According to the Expressen newspaper, information on people employed at Sweden’s embassy in Washington, DC, as well as with the Swedish National Defence Radio Establishment (Försvarets radioanstalt – FRA) and large Swedish companies was included among the data taken from global intelligence company Strategic Forecasting, known as Stratfor, and spread on the internet.
Personal information such as email and credit card details of staff at Swedish telecom equipment maker Ericsson as well as with the Folke Bernadotte Academy, a government agency focused on improving international conflict and crisis management, was also exposed in the data breach, which took place on December 24th.
“This is a blow against the electronic financial system, and I’m guessing that’s what they’re trying to get at,” Ingolf Kiesow, a former Swedish ambassador to Kuwait and one of the Swedes whose data was exposed in the attack, told Expressen.
“I hurts confidence in credit card use.
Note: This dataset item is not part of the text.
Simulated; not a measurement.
{"formula": "C12H8Cl4N2", "space_group": "C2/c", "property": "spin–orbit splittings at the band edges", "method": {"name": "r²SCAN with spin–orbit coupling", "program": "dft", "known_error": "In our tests on 11 semiconductors with no atom heavier than tellurium, r²SCAN's split-off energies were typically 5% under the measured ones (in Carrier and Wei, arXiv:cond-mat/0403409), while its gaps are usually too narrow, and its spin splittings have had only one test against measurement (Sakano et al., arXiv:1205.3005)."}, "notes": ["The bands, and so the gap, were made self-consistent with spin–orbit coupling, with no atom moved.", "The crystal has an inversion, which with time reversal keeps every level twofold, so no band's spins are split.", "Coordinates of k are in the reciprocal axes of the conventional cell.", "The remaining notes are on the crystal's structure and ground state.", "In a crystal of molecules, the gap in r²SCAN+rVV10 was typically 35 to 45% narrower than by G₀W₀ in our tests."], "values": {"r²SCAN_gap_without_the_coupling_eV": 3.04, "r²SCAN_gap_with_the_coupling_eV": 3.04, "valence_top_at": "zone-boundary point k = (1, 0, 0)", "conduction_bottom_at": "near k = (1, 0.44, 0)", "valence_spin_splitting_meV": 0, "valence_spin_splitting_coefficient_α_eV_Å": 0, "conduction_spin_splitting_meV": 0, "conduction_spin_splitting_coefficient_α_eV_Å": 0}, "structure": {"cell": {"a": 23.929, "b": 3.803, "c": 17.323, "beta": 131.24}, "sites": [["C", "8f", 0.0352, 0.2063, 0.2598], ["C", "8f", 0.0368, 0.3431, 0.1862], ["C", "8f", 0.1011, 0.3608, 0.2017], ["C", "8f", 0.1041, 0.0919, 0.3511], ["C", "8f", 0.1688, 0.1032, 0.3668], ["C", "8f", 0.1693, 0.2385, 0.2922], ["H", "8f", 0.0136, 0.4481, 0.3844], ["H", "8f", 0.2202, 0.0044, 0.438], ["H", "8f", 0.2192, 0.2781, 0.6198], ["H", "8f", 0.236, 0.4199, 0.2661], ["N", "8f", 0.233, 0.2382, 0.3063], ["Cl", "8f", 0.0983, 0.4528, 0.6077], ["Cl", "8f", 0.1139, 0.077, 0.9533]], "relaxed_in": "r²SCAN+rVV10", "starting_structure": "a measured one from the Crystallography Open Database"}, "ground_state": {"method": "r²SCAN+rVV10", "program": "dft", "energy_above_hull_meV_per_atom": 255, "magnetic_order": "none"}, "notes_on_the_results": {"notes": ["Without the coupling, neither edge is a threefold level that lies clear of the other bands, so no split-off energy is given."]}, "run_times": {"this_property": ["r²SCAN single point, 2 runs (52 atoms): 8 s (24 k-points) and 15 s (80 k-points) on 16 vCPUs (AMD EPYC).", "r²SCAN single point with band energies, 2 runs (52 atoms, 24 k-points): 10 s (bands at 13 k-points) and 13 s (bands at 35 k-points) on 16 vCPUs (AMD EPYC).", "r²SCAN+SOC single point with band energies (52 atoms, 24 k-points, with a search for the band edges over many further k-points): 25 s on 16 vCPUs (AMD EPYC).", "Together these used 19 vCPU-minutes."]}}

You can’t use your credit card in the say way any more.”
On Sunday, Stratfor confirmed that information about its clients had been exposed in the hacker attack.
“On December 24th an unauthorized party disclosed personally identifiable information and related credit card data of some of our members,” the company said in a statement, according to CNN.
“We have reason to believe that your personal and credit card data could have been included in the information that was illegally obtained and disclosed.”
While initial reports indicated that activist hacker collective Anonymous was responsible for the attack, another statement circulating on the internet cast doubt on the claim.
“This hack is most definitely not the work of Anonymous,” read an “Emergency Christmas Anonymous Press Release” dated Christmas Day.